Long-term water aging effects on the durability of alkali-treated bamboo fiber reinforced composite

This paper investigates the degradation mechanisms and mechanical properties of alkali-modified bamboo fiber composites under long-term water aging (up to 120 days) at 25 °C. The main findings show that alkali-treatment reduces the equilibrium moisture content of composites to 12.01 ± 0.04% after a treatment duration of 48 h. At dry conditions, the tensile strength and modulus of composites reach their maximum values of 290 ± 11.2 MPa and 11.5 ± 0.61 GPa for a soaking time of 4 h, then, gradually drop to smaller values, respectively.
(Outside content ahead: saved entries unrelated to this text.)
Relaxed structures: CoPt3Ni2Cu6

Biaxial strain was applied to CoPt3Ni2Cu6 in the (100) plane. Positive strain is tensile. Indices refer to the conventional cell of the ordered crystal (Pmm2). The atoms and the rest of the lattice relaxed, so that the only stress is the imposed one.

CoPt3Ni2Cu6 (Pmm2), -2.4% biaxial strain in the (100) plane, spin-polarized, relaxed in PBEsol (VASP):
{"group": "Pmm2", "cell": {"a": 2.7, "b": 12.408, "c": 4.279}, "sites": [["Co", "1a", 0, 0, 0.6562], ["Cu", "1b", 0, 0.5, 0.0103], ["Cu", "1d", 0.5, 0.5, 0.4975], ["Cu", "2g", 0, 0.1723, 0.0268], ["Cu", "2h", 0.5, 0.1621, 0.5259], ["Ni", "2h", 0.5, 0.3352, 0.1463], ["Pt", "1c", 0.5, 0, 0.1497], ["Pt", "2g", 0, 0.3327, 0.6442]]}

CoPt3Ni2Cu6 (Pmm2), -1.2% biaxial strain in the (100) plane, spin-polarized, relaxed in PBEsol (VASP):
{"group": "Pmm2", "cell": {"a": 2.659, "b": 12.56, "c": 4.331}, "sites": [["Co", "1a", 0, 0, 0.6603], ["Cu", "1b", 0, 0.5, 0.008], ["Cu", "1d", 0.5, 0.5, 0.4945], ["Cu", "2g", 0, 0.1713, 0.0178], ["Cu", "2h", 0.5, 0.1631, 0.5172], ["Ni", "2h", 0.5, 0.3347, 0.154], ["Pt", "1c", 0.5, 0, 0.1548], ["Pt", "2g", 0, 0.3331, 0.6522]]}

CoPt3Ni2Cu6 (Pmm2), +1.2% biaxial strain in the (100) plane, spin-polarized, relaxed in PBEsol (VASP):
{"group": "Pmm2", "cell": {"a": 2.6, "b": 12.866, "c": 4.436}, "sites": [["Co", "1a", 0, 0, 0.6667], ["Cu", "1b", 0, 0.5, 0.0043], ["Cu", "1d", 0.5, 0.5, 0.4907], ["Cu", "2g", 0, 0.1702, 0.0065], ["Cu", "2h", 0.5, 0.1644, 0.506], ["Ni", "2h", 0.5, 0.3344, 0.1631], ["Pt", "1c", 0.5, 0, 0.1628], ["Pt", "2g", 0, 0.3334, 0.6622]]}

CoPt3Ni2Cu6 (Pmm2), +2.4% biaxial strain in the (100) plane, spin-polarized, relaxed in PBEsol (VASP):
{"group": "Pmm2", "cell": {"a": 2.578, "b": 13.018, "c": 4.489}, "sites": [["Co", "1a", 0, 0, 0.6691], ["Cu", "1b", 0, 0.5, 0.0025], ["Cu", "1d", 0.5, 0.5, 0.4892], ["Cu", "2g", 0, 0.1699, 0.0033], ["Cu", "2h", 0.5, 0.1649, 0.5027], ["Ni", "2h", 0.5, 0.3344, 0.1656], ["Pt", "1c", 0.5, 0, 0.1658], ["Pt", "2g", 0, 0.3335, 0.665]]}

CoPt3Ni2Cu6 (Pmm2), +2.4% biaxial strain in the (100) plane, other dimensions held, spin-polarized, relaxed in PBEsol (VASP):
{"group": "Pmm2", "cell": {"a": 2.625, "b": 13.018, "c": 4.489}, "sites": [["Co", "1a", 0, 0, 0.6671], ["Cu", "1b", 0, 0.5, 0.0041], ["Cu", "1d", 0.5, 0.5, 0.4912], ["Cu", "2g", 0, 0.1699, 0.0053], ["Cu", "2h", 0.5, 0.165, 0.5045], ["Ni", "2h", 0.5, 0.3345, 0.1639], ["Pt", "1c", 0.5, 0, 0.1637], ["Pt", "2g", 0, 0.3335, 0.6633]]}

Relaxed surfaces of FeCoP2 (Pmn21)

Miller indices refer to the conventional cell with roughly a = 3.1 Å, b = 5.1 Å, c = 5.6 Å. A slab's termination, or an adsorbate's site, needn't be the most stable one. Unless it was free, the lattice is the bulk crystal's, which may come from another functional.

A (101) slab (6 Co, 6 Fe and 12 P atoms), relaxed in RPBE with the first 14 atoms held:
24
Lattice="5.0585 0 0 0 6.5099 0 0 0 21.6238" pbc="T T F"
P 2.887 1.077 5.911
P 2.172 4.332 5.911
Fe 1.276 2.407 6.791
Fe 3.783 5.662 6.791
Co 3.743 2.977 6.942
Co 1.315 6.232 6.942
P 4.727 1.073 7.57
P 0.331 4.328 7.57
P 2.225 2.877 8.636
P 2.834 6.132 8.636
Fe 1.269 0.995 9.428
Fe 3.789 4.25 9.428
Co 3.797 1.47 9.701
Co 1.261 4.725 9.701
P 0.291 2.855 10.387
P 4.767 6.11 10.387
P 2.211 1.464 11.523
P 2.847 4.719 11.523
Fe 3.87 2.821 12.054
Fe 1.189 6.076 12.054
Co 3.795 0.117 12.258
Co 1.264 3.371 12.258
P 0.33 1.461 13.142
P 4.728 4.716 13.142

A (101) slab (6 Co, 6 Fe and 12 P atoms), relaxed in RPBE with the first 14 atoms held:
24
Lattice="5.0585 0 0 0 6.5099 0 0 0 21.6238" pbc="T T F"
P 0.336 1.405 5.92
P 4.723 4.66 5.92
Co 3.786 0.069 6.784
Co 1.273 3.324 6.784
Fe 3.871 2.765 6.996
Fe 1.188 6.02 6.996
P 2.215 1.415 7.578
P 2.843 4.67 7.578
P 0.298 2.833 8.636
P 4.76 6.088 8.636
Co 3.797 1.47 9.422
Co 1.261 4.725 9.422
Fe 1.269 0.995 9.696
Fe 3.789 4.25 9.696
P 2.265 2.859 10.422
P 2.794 6.114 10.422
P 4.724 1.047 11.536
P 0.335 4.302 11.536
Co 3.75 2.95 12.146
Co 1.309 6.205 12.146
Fe 1.287 2.38 12.271
Fe 3.772 5.635 12.271
P 2.882 1.045 13.172
P 2.176 4.3 13.172

A (101) slab with H added as an adsorbate (6 Co, 6 Fe, 1 H and 12 P atoms), relaxed in RPBE with the first 14 atoms held:
25
Lattice="5.0585 0 0 0 6.5099 0 0 0 21.6238" pbc="T T F"
P 0.336 1.405 5.92
P 4.723 4.66 5.92
Co 3.786 0.069 6.784
Co 1.273 3.324 6.784
Fe 3.871 2.765 6.996
Fe 1.188 6.02 6.996
P 2.215 1.415 7.578
P 2.843 4.67 7.578
P 0.298 2.833 8.636
P 4.76 6.088 8.636
Co 3.797 1.47 9.422
Co 1.261 4.725 9.422
Fe 1.269 0.995 9.696
Fe 3.789 4.25 9.696
P 2.267 2.851 10.432
P 2.798 6.114 10.419
P 4.723 1.072 11.518
P 0.298 4.306 11.544
Co 1.299 6.204 12.117
Co 3.745 2.955 12.204
Fe 1.283 2.398 12.287
Fe 3.774 5.677 12.293
P 2.866 1.051 13.154
P 2.192 4.336 13.158
H 1.919 4.389 14.56

A (101) slab with H added as an adsorbate (6 Co, 6 Fe, 1 H and 12 P atoms), relaxed in RPBE with the first 14 atoms held:
25
Lattice="5.0585 0 0 0 6.5099 0 0 0 21.6238" pbc="T T F"
P 2.887 1.077 5.911
P 2.172 4.332 5.911
Fe 1.276 2.407 6.791
Fe 3.783 5.662 6.791
Co 3.743 2.977 6.942
Co 1.315 6.232 6.942
P 4.727 1.073 7.57
P 0.331 4.328 7.57
P 2.225 2.877 8.636
P 2.834 6.132 8.636
Fe 1.269 0.995 9.428
Fe 3.789 4.25 9.428
Co 3.797 1.47 9.701
Co 1.261 4.725 9.701
P 0.29 2.861 10.384
P 4.775 6.109 10.394
P 2.253 1.434 11.516
P 2.851 4.698 11.503
Fe 3.875 2.813 12.086
Fe 1.196 6.05 12.059
Co 3.799 0.073 12.3
Co 1.275 3.335 12.263
P 0.326 1.432 13.11
P 4.746 4.683 13.142
H 0.588 1.43 14.515

A (101) slab with H added as an adsorbate (6 Co, 6 Fe, 1 H and 12 P atoms), relaxed in RPBE with the first 14 atoms held:
25
Lattice="5.0585 0 0 0 6.5099 0 0 0 21.6238" pbc="T T F"
P 0.336 1.405 5.92
P 4.723 4.66 5.92
Co 3.786 0.069 6.784
Co 1.273 3.324 6.784
Fe 3.871 2.765 6.996
Fe 1.188 6.02 6.996
P 2.215 1.415 7.578
P 2.843 4.67 7.578
P 0.298 2.833 8.636
P 4.76 6.088 8.636
Co 3.797 1.47 9.422
Co 1.261 4.725 9.422
Fe 1.269 0.995 9.696
Fe 3.789 4.25 9.696
P 2.27 2.861 10.423
P 2.807 6.117 10.437
P 4.716 1.067 11.5
P 0.324 4.299 11.499
Co 3.753 2.953 12.148
Co 1.252 6.189 12.224
Fe 1.286 2.399 12.261
Fe 3.77 5.659 12.355
P 2.855 1.092 13.203
P 2.211 4.269 13.2
H 0.089 6.004 13.359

Beyond 120 aging-days, the tensile strength of 4, 24 and 48 h-modified fiber composites considerably decreases by 66.32 ± 0.33%, 60.99 ± 0.26% and 81.68 ± 0.41%, respectively. Similarly, their Young’s modulus falls by 39.72 ± 0.25%, 49.04 ± 0.19% and 41.71 ± 0.37%, respectively. As confirmed by SEM, this significant drop is attributed to the severe microstructural damage of fibers and matrix which is a result of the prominent differential swelling between the internal cell wall layers. However, the findings attractively reveal a slight decline of about 18.15 ± 0.34% and 15.79 ± 0.33% in the tensile strength of raw and 0.5-h-modified fiber composites after 120 aging-days, respectively. Likewise, their Young’s modulus decreases by 18.55 ± 0.4% and 14.47 ± 0.28%, respectively. This good aging resistance of the raw and 0.5-h-modified fiber composites suggests that the matrix plasticization, physical expansion of fibers as well as hydrolysis reaction are the main aging mechanisms.